Tight Line time of year...

Sundays in the park with a fishing buddy... what could be better? I went fishing with Caleb Abramson this past weekend on a clear and crisp day.

Fishing in December has its joys. Water temperature is not among them. The water was a balmy 38 degrees near the Sinks, and consequently fishing was a grinding ordeal of high-stick nymphing.

I have a fair amount of experience with high-sticking, dating back to my Steelheading days. However, I am not in the same league as Caleb. Local guide Tim Doyle refers to Caleb as the "Jedi of the Wet Fly". Caleb grew up fishing in the park with many of the old timers, emulating their favored technique.

There were many subtle differences in Calebs style of high-sticking. Most notable was the lighter rig he was using. I am used to using a great deal of split shot, actually bouncing it across the shale bottom of my Ohio home streams. Caleb uses little or no shot, relying instead on the weight of the nymph to get his rig to the bottom. He also favors a 3-4 cast and move on approach where I am used to repeatedly dredging the same slot until I am convinced it is a futile gesture.

I learned a few other things Sunday. I learned the Little River is one slippery stream. I learned that when you combine a cold stream with a slippery bottom, you can end up shipping a bit of water and are left with some very cold feet. But I also learned that with patience, high sticking can be a very effective way of taking fish in the park when there is no hatch activity to speak of.

In the end I caught 5 fish including an 11 inch rainbow, but I am not yet a Jedi. Caleb, at home on bith the river and with his chosen technique netted just under a dozen.

Wednesday, October 25, 2006

9/6/2006 Little River GSMNP

I managed to get away for a day fishing with Tim Doyle. Tim is a good friend and local guide. He runs Smoky Mountain Flywerks guide service. We started out the day throwing big terestrials to over hangs and under cuts. This is one of Tims specialties and I learned a lot of great tips. My first fish was a 13 inch brown trout. This was my largest fish to date in the GSMNP. We continued fishing and ended up in a very well known place that holds some large browns.
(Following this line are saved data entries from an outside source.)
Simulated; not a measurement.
{"formula": "Y4ZnN3", "space_group": "P6_3/mmc", "property": "phonon-limited electrical resistivity", "method": {"name": "An attempt at harmonic phonons and their coupling to the electrons by linear response in r²SCAN, without spin–orbit coupling", "program": "dft", "known_error": "In our tests, several metals that have been made had an imaginary phonon in PBEsol, and of the 48 that didn't, three had one in r²SCAN."}, "notes": ["The run wasn't on the structure given, but on the one to which it relaxes again in r²SCAN without moments."], "caution": "The crystal's structure or ground state is in some doubt; see the notes after the results.", "structure": {"cell": {"a": 3.477, "c": 26.244}, "sites": [["Y", "4e", 0, 0, 0.1582], ["Y", "4f", "1/3", "2/3", 0.0525], ["Zn", "2c", "1/3", "2/3", 0.25], ["N", "2a", 0, 0, 0], ["N", "4f", "1/3", "2/3", 0.6097]], "relaxed_in": "r²SCAN", "starting_structure": "a calculated one from the Open Quantum Materials Database"}, "values": {"resistivity_300K_microohm_cm": null}, "ground_state": {"method": "r²SCAN", "program": "dft", "energy_above_hull_meV_per_atom": 97, "magnetic_order": "ferromagnetic", "kind_of_order_is_decided_in_this_method": false}, "notes_on_the_results": {"notes": ["No value is given. The ground state has moments, which a run in PBEsol didn't keep, and this calculation is of the crystal without them.", "In r²SCAN it has an imaginary harmonic phonon, of 4.0i meV at q = (0.5, 0, 0) in the reciprocal axes of the cell that is given. The crystal may distort, or be held by its atoms' own motion, or the functional may be wrong. A mode this small can also come from too few k-points. In that phonon, Zn has 89% of the atoms' mean square displacement. That displacement is 89% in the plane of a and b and 11% along c. Of the mean square motion between Zn and its nearest neighbours (Y), 8% is along the bonds and the rest across them.", "The remaining notes are on the crystal's structure and ground state.", "The magnetic order is undecided, since a rougher run with opposed spins, which are slight within the atomic spheres, ended near or below parallel spins and wasn't followed up. DFT often gives a metal weak moments that the real one lacks, so this one's may not be real."]}, "run_times": {"this_property": ["r²SCAN single point, 2 runs (16 atoms): 9 s (49 k-points) and 38 s (392 k-points) on 4 vCPUs (Intel Xeon).", "r²SCAN relaxation (16 atoms, 242 k-points, 5 steps): 9 s on 16 vCPUs (AMD EPYC).", "r²SCAN DFPT electron–phonon coupling with its ground state, Boltzmann resistivity and Eliashberg equations, stopped early after an imaginary phonon (16 atoms, 128 k-points, 16-point q-mesh): 4.9 min on 60 vCPUs (Intel Xeon).", "Together these used 5.0 vCPU-hours."]}}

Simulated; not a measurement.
{"formula": "Y6NiRh5", "space_group": "Cmmm", "property": "Bader charges", "method": {"name": "r²SCAN, with Bader's analysis of the density", "program": "our DFT code", "known_error": "In our tests on over 100 crystals, our DFT code's and VASP's mean charges of an element differed by 0.01 e in the median, and by about 0.3 e at most, in perchlorates, where our DFT code's match a calculation with all the electrons."}, "notes": ["Sites are numbered by element in the order of the structure's list, and are given only where an element's atoms differ by 0.05 e or more.", "A Bader charge is not an oxidation state: in a salt it's usually smaller, and in an alloy it also counts how the atoms share the space.", "Our own script averages the atoms' charges, and gives any maximum of the density on a bond between two like atoms of a non-metal or metalloid to those atoms.", "Electrons between the atoms, as in an electride, count as an atom's unless the density has a maximum there."], "structure": {"cell": {"a": 4.823, "b": 14.481, "c": 6.811}, "sites": [["Y", "4k", 0, 0, 0.2487], ["Y", "8n", 0, 0.3339, 0.2491], ["Ni", "2b", 0.5, 0, 0], ["Rh", "2c", 0.5, 0, 0.5], ["Rh", "4i", 0, 0.1665, 0], ["Rh", "4j", 0, 0.1671, 0.5]], "relaxed_in": "r²SCAN", "starting_structure": "a calculated one from the Alexandria database"}, "values": {"mean_charges_e": {"Y": 1.59, "Ni": -1.25, "Rh": -1.66}, "charges_of_unlike_sites_e": {"Rh1": -1.7, "Rh2": -1.71, "Rh3": -1.59}, "mean_basin_volumes_Å3": {"Y": 14.7, "Ni": 21.5, "Rh": 25.6}}, "ground_state": {"method": "r²SCAN", "program": "our DFT code", "energy_above_hull_meV_per_atom": 13, "magnetic_order": "none"}, "run_times": {"this_property": ["Our DFT code, r²SCAN single point with Bader charges (12 atoms, 420 k-points): 17 s on 16 vCPUs (AMD EPYC)."]}}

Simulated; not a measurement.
{"formula": "Sr2Pd", "space_group": "Pnma", "property": "vacancy", "of": {"defect": "Pd vacancy", "charge": 0}, "method": {"name": "r²SCAN supercell, relaxed in a fixed cell", "program": "dft", "known_error": "In 25 pure metals the vacancy's energy was 0.3 eV from the measured one on average and up to 1.1 eV off; no alloy or metallic compound was checked, and of magnetic compounds only two oxides, whose O vacancies were 0.3 and 0.9 eV too high."}, "notes": ["It is in a supercell of 48 atoms that repeats every 12.7 Å.", "In the compound the chemical potential of Pd is at most its element's, and wherever it is lower, the vacancy costs less by as much."], "values": {"formation_energy_with_its_atom_put_in_its_element_eV": 1.67, "the_same_with_no_atom_moved_eV": 1.89, "element_as": "fcc Pd (space group Fm-3m, ferromagnetic in r²SCAN, unlike the real metal; the moments lower that metal by about 10 meV per Pd atom)", "change_of_net_moment_muB": 0.0}, "structure": {"cell": {"a": 8.36, "b": 4.778, "c": 9.829}, "sites": [["Sr", "4c", 0.0189, 0.25, 0.1675], ["Sr", "4c", 0.1489, 0.25, 0.5685], ["Pd", "4c", 0.2611, 0.25, 0.8804]], "relaxed_in": "r²SCAN", "starting_structure": "a calculated one from the Materials Project"}, "ground_state": {"method": "r²SCAN", "program": "dft", "energy_above_hull_meV_per_atom": 51, "magnetic_order": "none"}, "notes_on_the_results": {"notes": ["Relaxing moves the nearest atoms: 9 Sr by between 0.16 Å inwards and 0.27 Å outwards.", "A learned potential (PET-OMat) gave DFT its first guess, and found no other low minimum by pushing the atoms around this vacancy.", "The remaining notes are on the crystal's structure and ground state.", "Another structure of this formula, one from Alexandria in space group C2/m, lies 39 meV per atom below the crystal."]}, "run_times": {"this_property": ["The learned potential PET-OMat, relaxations of a supercell with a vacancy (47 atoms, 1 defect position): 24 s on 16 vCPUs (AMD EPYC).", "r²SCAN relaxation in a fixed cell, 2 runs (16 k-points, 4 steps): 74 s (48 atoms) and 89 s (47 atoms) on 16 vCPUs (Intel Xeon).", "r²SCAN single point, 5 runs: from 38 s (47 atoms, 16 k-points) to 7.5 min (47 atoms, 16 k-points, spin-polarised) on 16 vCPUs, summing to 22 min.", "r²SCAN single point, 2 runs (12 atoms): 12 s (64 k-points) and 37 s (420 k-points) on 4 vCPUs (AMD EPYC).", "Together these used 6.6 vCPU-hours.", "Its runs, timed or not, include those on the perfect crystal, but not any shared ones behind its element's energy."]}}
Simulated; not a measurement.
{"formula": "YNiB4", "space_group": "Cmmm", "property": "Bader charges", "method": {"name": "r²SCAN, with Bader's analysis of the density", "program": "our DFT code", "known_error": "In our tests on over 100 crystals, our DFT code's and VASP's mean charges of an element differed by 0.01 e in the median, and by about 0.3 e at most, in perchlorates, where our DFT code's match a calculation with all the electrons."}, "notes": ["Sites are numbered by element in the order of the structure's list, and are given only where an element's atoms differ by 0.05 e or more.", "A Bader charge is not an oxidation state: in a salt it's usually smaller, and in an alloy it also counts how the atoms share the space.", "Our own script averages the atoms' charges, and gives any maximum of the density on a bond between two like atoms of a non-metal or metalloid to those atoms.", "Electrons between the atoms, as in an electride, count as an atom's unless the density has a maximum there."], "caution": "The crystal's structure or ground state is in some doubt; see the notes after the results.", "values": {"mean_charges_e": {"Y": 1.79, "Ni": 0.21, "B": -0.5}, "charges_of_unlike_sites_e": {"B1": -0.54, "B2": -0.49, "B3": -0.48}, "mean_basin_volumes_Å3": {"Y": 12.4, "Ni": 10.2, "B": 8.8}}, "structure": {"cell": {"a": 7.27, "b": 9.305, "c": 3.41}, "sites": [["Y", "4i", 0, 0.1996, 0], ["Ni", "4g", 0.3237, 0, 0], ["B", "4h", 0.128, 0, 0.5], ["B", "4j", 0, 0.4085, 0.5], ["B", "8q", 0.2228, 0.3454, 0.5]], "relaxed_in": "r²SCAN", "starting_structure": "a calculated one from the Alexandria database"}, "ground_state": {"method": "r²SCAN", "program": "our DFT code", "energy_above_hull_meV_per_atom": 66, "magnetic_order": "none"}, "notes_on_the_results": {"notes": ["The remaining notes are on the crystal's structure and ground state.", "The crystal lies 66 meV per atom above another structure of this formula, one from the Materials Project in space group I4/mmm."]}, "run_times": {"this_property": ["Our DFT code, r²SCAN single point with Bader charges (12 atoms, 784 k-points): 58 s on 4 vCPUs (Intel Xeon)."]}}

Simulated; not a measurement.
{"formula": "MgAlVS4", "space_group": "Imma", "property": "band gap", "method": {"name": "HSE06, without phonons or spin–orbit coupling", "program": "dft", "known_error": "In our tests on 44 magnetic insulators of 3d metals, HSE06 missed the measured gap, mostly an edge of absorption, by 0.7 eV on average, and was usually too wide."}, "notes": ["Whether the gap is direct is judged in the zone of the magnetic cell, which is twice as large as the crystal's primitive cell and folds its bands.", "HSE06 can open a false gap in a magnetic chalcogenide, pnictide or intermetallic compound of V, Cr, Fe, Co or Ni that is really a metal, or make a real gap far too wide: in one of our tests three times the measured one.", "The remaining notes are on the crystal's structure and ground state.", "r²SCAN can choose the wrong magnetic order, or give one to a crystal that really has none."], "caution": "The crystal's structure or ground state is in some doubt; see the notes after the results.", "values": {"band_gap_eV": 1.69, "gap_type": "direct", "least_direct_gap_eV": 1.69}, "structure": {"cell": {"a": 7.127, "b": 7.147, "c": 10.489}, "sites": [["Mg", "4e", 0, 0.25, 0.6221], ["Al", "4a", 0, 0, 0], ["V", "4c", 0.25, 0.25, 0.25], ["S", "8h", 0, 0.0161, 0.2329], ["S", "8i", 0.2269, 0.25, 0.0132]], "relaxed_in": "r²SCAN", "starting_structure": "a calculated one from the Alexandria database"}, "ground_state": {"method": "r²SCAN", "program": "dft", "energy_above_hull_meV_per_atom": 38, "band_gap_eV": 0.2, "magnetic_order": "antiferromagnetic"}, "notes_on_the_results": {"notes": ["The remaining notes are on the crystal's structure and ground state.", "In rougher runs, whose k-points may differ, another magnetic order lies only 3.7 meV per V above the one that is given, and has a gap in r²SCAN that is about 0.3 eV wider.", "Calculated moments can open a gap as narrow as this crystal's in one that is really a metal, as r²SCAN's do in TaSe₂, though a real gap may also be wider."]}, "run_times": {"this_property": ["HSE06 single point with band energies (28 atoms, 18 k-points, bands at 6 k-points, spin-polarised): 78 s on 16 vCPUs (AMD EPYC)."]}}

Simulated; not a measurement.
{"formula": "CaNi2Zn5", "space_group": "Immm", "property": "Bader charges", "method": {"name": "r²SCAN, with Bader's analysis of the density", "program": "our DFT code", "known_error": "In our tests on over 100 crystals, our DFT code's and VASP's mean charges of an element differed by 0.01 e in the median, and by about 0.3 e at most, in perchlorates, where our DFT code's match a calculation with all the electrons."}, "notes": ["Sites are numbered by element in the order of the structure's list, and are given only where an element's atoms differ by 0.05 e or more.", "A Bader charge is not an oxidation state: in a salt it's usually smaller, and in an alloy it also counts how the atoms share the space.", "Our own script averages the atoms' charges, and gives any maximum of the density on a bond between two like atoms of a non-metal or metalloid to those atoms.", "Electrons between the atoms, as in an electride, count as an atom's unless the density has a maximum there."], "values": {"mean_charges_e": {"Ca": 1.4, "Ni": -0.67, "Zn": -0.01}, "charges_of_unlike_sites_e": {"Zn1": 0.03, "Zn2": -0.02}, "mean_basin_volumes_Å3": {"Ca": 14.3, "Ni": 16.3, "Zn": 16.2}}, "structure": {"cell": {"a": 3.868, "b": 7.104, "c": 9.322}, "sites": [["Ca", "2a", 0, 0, 0], ["Ni", "4j", 0.5, 0, 0.25], ["Zn", "2d", 0.5, 0, 0.5], ["Zn", "8l", 0, 0.1842, 0.3393]], "relaxed_in": "r²SCAN", "starting_structure": "a calculated one from the Alexandria database"}, "ground_state": {"method": "r²SCAN", "program": "our DFT code", "energy_above_hull_meV_per_atom": 104, "magnetic_order": "none"}, "run_times": {"this_property": ["Our DFT code, r²SCAN single point with Bader charges (8 atoms, 864 k-points): 47 s on 4 vCPUs (Intel Xeon)."]}}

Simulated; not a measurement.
{"formula": "Ba5P2O2", "space_group": "Ima2", "property": "large polarons", "method": {"name": "r²SCAN+rVV10, by Fröhlich's model and Feynman's solution of it, from the band masses, the Born charges and the vibrations at Γ, with the response to a field in r²SCAN", "program": "dft", "known_error": "In our tests on six simple semiconductors and halides, the electrons' coupling lay within 20% of the value that follows from measurements in five (listed by Devreese, arXiv:cond-mat/0004497) and was half of it in CuCl (whose measured phonon we took from memory), and holes, edges of d or f bands and compounds of Pb, Bi or Po weren't tested."}, "notes": ["Masses are in electron masses, at the polar phonons' energy from each band edge, and α is the Fröhlich coupling. The model leaves out short-range forces, which can trap a carrier whatever its α.", "Here k is in the reciprocal vectors of the cell that is given.", "The remaining notes are on the crystal's structure and ground state.", "The gap in r²SCAN+rVV10 is typically 20 to 30% too narrow, by our tests."], "caution": "Some of these results are doubtful; see the notes after them.", "values": {"electron_frohlich_coupling": 1.46, "electron_polaron_binding_meV": 46, "electron_polaron_mass_m_e": 0.49, "hole_frohlich_coupling": null, "hole_polaron_binding_meV": null, "hole_polaron_mass_m_e": null, "mean_longitudinal_polar_phonon_meV": 31}, "structure": {"cell": {"a": 20.496, "b": 7.504, "c": 7.192}, "sites": [["Ba", "4b", 0.25, 0.1206, 0], ["Ba", "8c", 0.0138, 0.2443, 0.1445], ["Ba", "8c", 0.1409, 0.5624, 0.9267], ["P", "8c", 0.1085, 0.5199, 0.3866], ["O", "4a", 0, 0, 0.4008], ["O", "4b", 0.25, 0.0676, 0.3553]], "relaxed_in": "r²SCAN+rVV10", "starting_structure": "a calculated one from the Alexandria database"}, "ground_state": {"method": "r²SCAN+rVV10", "program": "dft", "energy_above_hull_meV_per_atom": 20, "magnetic_order": "none"}, "notes_on_the_results": {"notes": ["ε∞ is 6.26 and ε₀ is 20.1, and 1/ε∞ − 1/ε₀, as a mean over directions, is 0.110. The longitudinal polar modes that screen most lie between 20 and 47 meV.", "Electrons, at Γ: the conductivity mass is 0.37, and α uses ⟨√m⟩² = 0.38. Summed over the polar modes, α is 1.46, and with a mean phonon of 31 meV the length √(ħ/2mω) is 17.9 Å. The polaron is bound by 46.4 meV, and its mass is 0.49.", "Holes, at a point near k = (0, 0.17, 0.17): the conductivity mass is 1.4, and α uses ⟨√m⟩² = 1.8. Summed over the polar modes, α is 3.09, and with a mean phonon of 32 meV the length √(ħ/2mω) is 8.3 Å. The polaron is bound by 102 meV, and its mass is 4.2. With the band's anisotropy, the coupling is taken to add to the polaron's mass as α = 4.34 would in a round band. By direction and band, the masses run from about 0.73 to 7.4 or more, so one mass stands for them only roughly. None of these numbers for the holes counts as a value, since in r²SCAN+rVV10 another valley at a point near k = (1, 0.11, 0), or a flat stretch of the band, lies within 0.05 eV of their edge, and the model leaves that out.", "The lowest vibration at Γ, at 10 cm⁻¹, is too near zero to tell whether the crystal would distort.", "With so narrow a calculated gap, ε∞ and a light band's mass can be far off, and the polarons' values with them."]}, "run_times": {"this_property": ["r²SCAN+rVV10 finite-difference Γ-point phonons with their ground state (18 atoms, 48 k-points): 3.9 min on 16 vCPUs (AMD EPYC).", "r²SCAN DFPT permittivity and Born charges with their ground state (18 atoms, 48 k-points, further k-points of its own for the field's response): 54 s on 16 vCPUs (AMD EPYC).", "r²SCAN+rVV10 single point with band energies, 3 runs (18 atoms, 24 k-points): from 10 s (bands at 10 k-points) to 44 s (bands at 203 k-points) on 16 vCPUs (AMD EPYC), summing to 77 s.", "Together these used 97 vCPU-minutes."]}}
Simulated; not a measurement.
{"formula": "SrLaCu10", "space_group": "Pmmm", "property": "electric field gradients and quadrupole couplings", "method": {"name": "r²SCAN", "program": "dft", "known_error": "In our tests on 74 crystals, 83 quadrupole couplings of various elements lay typically 10% from the measured ones, and within 25% four times in five, though small ones can be far off."}, "notes": ["The gradients are for atoms at rest. Vzz is the tensor's principal value of largest size. A coupling is the size of eQVzz/h, for the isotope's tabulated quadrupole moment Q (Stone, IAEA, INDC(NDS)-0833, 2021). A site's number counts its element's sites in the structure's order."], "caution": "Some of these results are doubtful; see the notes after them.", "structure": {"cell": {"a": 4.015, "b": 5.191, "c": 8.971}, "sites": [["Sr", "1a", 0, 0, 0], ["La", "1g", 0, 0.5, 0.5], ["Cu", "1d", 0.5, 0, 0.5], ["Cu", "1f", 0.5, 0.5, 0], ["Cu", "2q", 0, 0, 0.3344], ["Cu", "2r", 0, 0.5, 0.1678], ["Cu", "4v", 0.5, 0.2527, 0.2533]], "relaxed_in": "r²SCAN", "starting_structure": "a calculated one from the Alexandria database"}, "values": {"sites": {"Sr": {"Vzz_1e21_V_per_m2": 7.46, "asymmetry": 0.1, "isotope": "87Sr", "quadrupole_coupling_size_MHz": 55.0, "highest_NQR_line_MHz": 9.16}, "La": {"Vzz_1e21_V_per_m2": 11.7, "asymmetry": 0.01, "isotope": "139La", "quadrupole_coupling_size_MHz": 58.3, "highest_NQR_line_MHz": 12.5}, "Cu1": {"Vzz_1e21_V_per_m2": 5.53, "asymmetry": 0.43, "Vzz_axis": "along b", "isotope": "63Cu", "quadrupole_coupling_size_MHz": 29.4, "highest_NQR_line_MHz": 15.2}, "Cu2": {"Vzz_1e21_V_per_m2": 5.12, "asymmetry": 0.43, "Vzz_axis": "along b", "isotope": "63Cu", "quadrupole_coupling_size_MHz": 27.2, "highest_NQR_line_MHz": 14.0}, "Cu3": {"Vzz_1e21_V_per_m2": -3.09, "asymmetry": 0.31, "Vzz_axis": "along a", "isotope": "63Cu", "quadrupole_coupling_size_MHz": 16.5, "highest_NQR_line_MHz": 8.35}, "Cu4": {"Vzz_1e21_V_per_m2": -3.12, "asymmetry": 0.45, "Vzz_axis": "along a", "isotope": "63Cu", "quadrupole_coupling_size_MHz": 16.6, "highest_NQR_line_MHz": 8.58}, "Cu5": {"Vzz_1e21_V_per_m2": 5.57, "asymmetry": 0.45, "Vzz_axis": "at 89° to its shortest bond (to Cu)", "isotope": "63Cu", "quadrupole_coupling_size_MHz": 29.6, "highest_NQR_line_MHz": 15.3}}}, "ground_state": {"method": "r²SCAN", "program": "dft", "energy_above_hull_meV_per_atom": 1, "magnetic_order": "none"}, "notes_on_the_results": {"notes": ["By Löwdin's projections, Cu1's d orbitals hold 9.76 electrons, and dxy + dx²−y² − (dxz + dyz)/2 − dz² is 0.00, with z along the axis of Vzz; Cu2's d orbitals hold 9.78 electrons, and dxy + dx²−y² − (dxz + dyz)/2 − dz² is −0.02, with z along the axis of Vzz; Cu5's d orbitals hold 9.77 electrons, and dxy + dx²−y² − (dxz + dyz)/2 − dz² is −0.01, with z along the axis of Vzz. These counts move charge from anions to cations, so they compare only between sites with like neighbours, and to about 0.03 electron. A positive imbalance makes Vzz more positive, but uneven p orbitals, which aren't counted, often outweigh it.", "At Sr and La, a coarser mesh of k-points may change the gradient by up to a quarter, or by 0.04 × 10²¹ V/m² where it is small."]}, "run_times": {"this_property": ["r²SCAN single point with electric field gradients (12 atoms, 990 k-points): 32 s on 16 vCPUs (AMD EPYC).", "r²SCAN single point with electric field gradients (12 atoms, 448 k-points): 62 s on 4 vCPUs (AMD EPYC).", "r²SCAN single point (12 atoms, 448 k-points): 83 s on 4 vCPUs (AMD EPYC).", "Together these used 18 vCPU-minutes."]}}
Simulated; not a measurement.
{"formula": "TlCeCuSe3", "space_group": "Cmcm", "property": "band gap", "method": {"name": "HSE06, without phonons or spin–orbit coupling, but for the values that name the coupling", "program": "dft", "known_error": "In our three tests on gaps that end in an empty f level, HSE06 without spin–orbit coupling lay 0 to 1.1 eV above the measured optical gap."}, "notes": ["The change that spin–orbit coupling makes to the gap is from HSE06 made self-consistent with it.", "Coordinates of k are in the reciprocal axes of the conventional cell.", "The remaining notes are on the crystal's structure and ground state.", "r²SCAN leaves the 4f electron of trivalent Ce at the Fermi level, which can make an insulator a metal. A partly filled 4f shell has several states in r²SCAN, and a calculation can end in one that is up to 0.1 eV per atom above the lowest."], "caution": "The crystal's structure or ground state is in some doubt; see the notes after the results.", "values": {"band_gap_eV": 1.26, "gap_type": "indirect", "valence_top_at": "Γ", "conduction_bottom_at": "zone-boundary point k = (0.5, 0.5, 0)", "least_direct_gap_eV": 1.4, "least_direct_gap_at": "Γ", "band_gap_with_spin_orbit_eV": 1.12, "least_direct_gap_with_spin_orbit_eV": 1.27}, "structure": {"cell": {"a": 4.109, "b": 14.154, "c": 10.736}, "sites": [["Tl", "4c", 0, 0.2521, 0.25], ["Ce", "4a", 0, 0, 0], ["Cu", "4c", 0, 0.5349, 0.25], ["Se", "4c", 0, 0.9346, 0.25], ["Se", "8f", 0, 0.3686, 0.564]], "relaxed_in": "r²SCAN+rVV10", "starting_structure": "a calculated one from the Alexandria database"}, "ground_state": {"method": "r²SCAN+rVV10", "program": "dft", "energy_above_hull_meV_per_atom": 0, "band_gap_eV": 0.64, "band_gap_with_spin_orbit_eV": 0.55, "magnetic_order": "none"}, "notes_on_the_results": {"notes": ["The remaining notes are on the crystal's structure and ground state.", "Its Ce comes out tetravalent, with no moment, which is doubtful in a compound without N, O, F or Cl: in our tests Ce was trivalent in all 30 such compounds that had a gap and a measured structure, though most of their formulas ask for that. So the real crystal, if it exists, may have moments on Ce, and then a narrower gap or none, whatever the method's usual error."]}, "run_times": {"this_property": ["HSE06 single point with band energies, 2 runs (12 atoms): 81 s (12 k-points, bands at 1 k-point) and 5.4 min (81 k-points, bands at 7 k-points) on 16 vCPUs.", "HSE06+SOC single point with band energies (12 atoms, 12 k-points, bands at 1 k-point): 3.4 min on 32 vCPUs (Intel Xeon).", "Together these used 3.6 vCPU-hours."]}}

After Tim caught a couple I started fish some likely spots. I had absolutely no looks and started working my way up stream. I was looking upstream and a flash of white caught my eye. I froze to get a better look. What I saw astounded me as the largest brown I have ever seen appeared before my eyes. He was lodged in a large slot on the stream bottom. I yelled at Tim, is that a fish. Your "F"ing right thats a fish he replied. Tim immeadeately knew what was on the menu.

While I stayed frozen, he placed two flies on a stick and threw it out to me. Hands trembling I tied on the two flies. On top was a small girdle bug and on bottom was a size sixteen bead head pheasant tail nymph. After four drifts the brown looked as though he had eaten and I set the hook, but nothing was there. At this point I was completly frazzled, hands trembling and my heart was ready to jump out of my chest. I took a couple seconds to recoupe. Three drifts later he ate and the party was on. He came to the surface and shook his in fustration. After a couple of good runs I managed to beach him in a small back eddy. This was my second fish and now largest fish to date in GSMNP.